Today we remember George Perry Floyd Jr.

archived recording (jonathan veal)

My name is Jonathan Veal. I have known George Floyd since the sixth grade at James D. Ryan Middle School in the community of Third Ward, which is located in Houston, Texas. The first day I saw him, I was in the cafeteria, and he came in. And I was just blown away by his height. He was 6’2“, and I was just in awe, just like wow, that’s a tall guy. And he was just tall and skinny. This guy is in the sixth grade? And that was the beginning of our relationship. I remember it was the last day of school in our junior year, and there was this place just north of our school, maybe three blocks, that we called The Hill. And we would just kind of go there just to hang out. And for some reason, the conversation shifted to OK, we’re about to graduate. It was like we’re no longer going to be teenagers anymore. So I know I talked about just wanting to get married, and George talked about college. And all of a sudden he made this statement. He says, man, I want to be big. I want to touch the world.

[music]

Most of us had not seen the world outside of, you know, Third Ward or the Houston community so it was just like, oh. Wow. OK.

archived recording 1

He was just a fun person to be around. There was never a dull moment. Never a dull moment.

archived recording 2

Me and Big George used to go to school all the time.
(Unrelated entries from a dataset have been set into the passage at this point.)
When ordered Ge₀.₄Si₀.₆ [C2/m] (-2.4% biaxial strain in the (001) plane) is calculated with GGA-PBEsol, the average volume per atom is 20.5 Å^3/atom.

When Cu2O [Pn-3m] (-1.5% uniaxial strain along [111]) is calculated with PBE+D3 (remark: without LO-TO splitting), the maximum zone-center phonon frequency (no LO-TO splitting) is 629 cm⁻¹. Measurements on unstrained Cu2O (cuprite, Pn-3m) find a highest zone-centre phonon of 605 cm⁻¹ (single crystal, infrared reflectance with Kramers-Kronig transformation).

When Ti3Ta2Nb2N7 [R3m] (at 6 GPa) is calculated with GGA-PBE, the computed electronic band gap is 0.00 eV.

We ran DFT-LDA on LuSi2NbO8 [I-4m2] (-1.5% biaxial strain in the (001) plane) and found that its average volume per atom is 10.4 Å^3/atom.

We ran GGA-PBEsol on ordered NiAs₀.₅Sb₀.₅ [P6̄m2] (at 8 GPa) and found that its average volume per atom is 14.6 Å^3/atom.

We ran r²SCAN on ordered Hf₀.₂₅Zr₀.₅Ti₀.₂₅Se₂ [P4̄m2] (remark: doubtful: it includes the strain energy of another functional's geometry) and found that its heat of formation is -1.15 eV per atom.

When BaSeO [Cc] is calculated with MACE-MPA-0 (machine-learned potential) (remark: doubtful: it relaxed to a cell whose proportions differ from the given one's by over 8%), the heat of formation is -1.73 eV per atom.

When ordered AlP₀.₇₅As₀.₂₅ [P4̄m2] (+1.5% biaxial strain in the (001) plane) is calculated with GGA-PBE, the static dielectric constant is 10.9.

When TiCoGe [P6̄2m] (-1.5% biaxial strain in the (0001) plane) is calculated with GGA-PBEsol, the computed electronic band gap is 0.00 eV.

We ran GGA-PBE on 24R-silicon carbide (+2.4% uniaxial strain along [1-100]) and found that its computed min. direct gap is 2.742 eV. In experiments on unstrained SiC (cubic, F-43m), the smallest direct gap is 6.0 eV (300 K).

When GaSc2N3 [P3m1] is calculated with GGA-PBE, the density ρ is 4.099 g/cc, the mean nearest-neighbour distance is 2.038 Å, the unit-cell parameter a is 3.459 Å, the unit-cell parameter c is 15.76 Å and the mean distance between the scandium site and the 4 closest atoms is 2.091 Å.

We ran GGA-PBE on polar orthorhombic zirconia (+2% biaxial strain in the (100) plane) (remark: without LO-TO splitting) and found that its maximum zone-center phonon frequency (no LO-TO splitting) is 671 cm⁻¹. Experimentally, unstrained ZrO2 (monoclinic, P21/c) has a highest zone-centre phonon of 753 cm⁻¹ (powder, Raman spectroscopy).

We ran GFN1-xTB (tight binding) on ordered Ge₀.₉Si₀.₁ [R3m] (-3.6% biaxial strain in the (0001) plane, other dimensions held) and found that its E(ε) − E(0) is 36.54 meV/atom and its mean biaxial stress (tension positive) is -7.241 GPa.

When Ga2TeSe [P63mc] (-1.5% biaxial strain in the (0001) plane) is calculated with PET-MAD-S 1.6+D3(BJ) (machine-learned potential), the average volume per atom is 26.6 Å^3/atom.

When CdZn4S5 [P3m1] (-1% biaxial strain in the (0001) plane) is calculated with GGA-PBE, the hole effective mass m_h* harmonically averaged over directions is 0.640 m0.

When Cu2ZnSnS4 [Pmn21] is calculated with MACE-MPA-0 (machine-learned potential), the relative energy vs. the I4̄ polymorph is 5.44 meV/atom.

We ran GFN1-xTB (tight binding) on ordered Ge₀.₂Si₀.₈C [P3m1] and found that its hole effective mass m_h* harmonically averaged over directions is 0.911 m0, its Voigt–Reuss–Hill shear modulus is 129.8 GPa, its Young's modulus (Voigt–Reuss–Hill average) is 319.1 GPa, its elastic stiffness constant C11 is 387.8 GPa and its elastic stiffness constant C12 is 116.6 GPa.

When NbPS [Immm] is calculated with GGA-PBEsol, the average volume per atom is 15.8 Å^3/atom. Experimentally, NbPS (Immm) has a volume of 16.08 Å³/atom (diffraction).

We ran PET-OMat-S (machine-learned potential) on Na₂Be₃S₄ [P6̄m2] (+1.2% biaxial strain in the (0001) plane) and found that its average volume per atom is 20.9 Å^3/atom.

When ordered Si₀.₅Sn₀.₅ [Cm] (-1% biaxial strain in the (100) plane) is calculated with GGA-PBEsol, the largest Si–ligand distance in the first coordination shell is 2.673 Å and the strain component in the direction normal to (100) is 0.519 %.

When ordered BiOBr₀.₅I₀.₅ [P4mm] is calculated with MACE-MPA-0+D3(BJ) (machine-learned potential) (remark: without LO-TO splitting), the maximum zone-center phonon frequency (no LO-TO splitting) is 454 cm⁻¹.

When Ta₂WN₃ [P6̄2m] is calculated with MACE-MPA-0 (machine-learned potential), the elastic stiffness constant C44 is 89.72 GPa, the VRH Poisson's ratio is 0.399, the longitudinal sound speed in the polycrystalline material is 5.534 km s⁻¹, the polycrystalline transverse sound velocity is 2.270 km s⁻¹ and the Debye temperature Θ_D from the average sound velocity is 344.2 K.

We ran PBE+D3(BJ) on Ga₆TeS₂Se₃ [P321] (-3.6% biaxial strain in the (0001) plane) and found that its average volume per atom is 23.4 Å^3/atom.

When YSc3InN5 [R3m] is calculated with GGA-PBEsol, the average volume per atom is 12.1 Å^3/atom.

We ran GGA-PBE on ordered TiMoSe₀.₅Te₃.₅ [P3m1] (remark: doubtful: it includes the strain energy of another functional's geometry) and found that its heat of formation is -0.46 eV per atom.

We ran RPBE on zinc metaphosphate [C2/c] (+2.25% shear strain between [001] and [010]) and found that its computed electronic band gap is 4.97 eV.

When Ag₂VNbO₆ [Fm3̄m] (on the lattice of Na2VNbO6) is calculated with DFT-LDA, the computed min. direct gap is 0.328 eV.

When ordered Cd₀.₅Zn₀.₅SnO₂ [P4mm] (at 6 GPa) is calculated with DFT-LDA, the average volume per atom is 13.5 Å^3/atom.

We ran SevenNet-0 (machine-learned potential) on zinc-blende lithium bromide and found that its average volume per atom is 26.1 Å^3/atom. Measurements on LiBr (Fm-3m) find a volume of 20.81 Å³/atom (diffraction).

We ran GGA-PBE on Si₅C₃Ge₂ [I4̄m2] (at 3 GPa) and found that its unit-cell parameter a is 3.342 Å, its unit-cell parameter c is 24.78 Å, its density ρ is 3.861 g/cc, its mean nearest-neighbour distance is 2.048 Å, its shortest center-to-vertex distance in the C coordination polyhedron is 1.944 Å and its largest C–ligand distance in the first coordination shell is 1.957 Å.

When Li₂Co₃NbO₈ [R3̄m] is calculated with vdW-DF-cx, the average volume per atom is 9.7 Å^3/atom.

When Be₂YN₂Cl [P6̄m2] (+1.6% biaxial strain in the (0001) plane) is calculated with GGA-PBE, the strain component in the direction normal to (0001) is -0.160 %.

And he’d get out and listen to music and talk about, you know, about the music world, and how he want to do this and do that, and just be successful.

archived recording 3

We were young, just kids. We trying to figure this thing out, you know? It’s when you’re in your 20s, your early 20s and you’re trying to figure out — you’re trying to see what direction you’re going to go in, just waking up and just trying to figure it out.

archived recording

I met Floyd seven to 10 years ago while I was trying to plant a church, Resurrection Houston’s Ministry, in the middle of Third Ward Houston, Texas, in the Cuney Homes Housing Project. And say I go to a neighborhood, I can knock on 50 doors. 50 people may come out. Floyd comes out the door, 100 people come out. Everybody knows him. He’s connected. Man, just to see his impact was amazing, his road to redemption. And then how God used him in this season and in this moment.

[music]

archived recording 1

Soon as he come in the door, he asks you, are you good? You all right? Always. And he would say — he always said things twice sometimes. He always called me Al-Al, and he called Teresa T-T. He just — that’s just him. Every time we cooked him a meal, gave him a plate, he’d come down rubbing his tummy and just go, “thank you, thank you, thank you.” You know what I mean? And he always said this for the whole time that Teresa and me and him lived here together. He always would tell us, “I want y’all to know I appreciate you.” He always would tell us that.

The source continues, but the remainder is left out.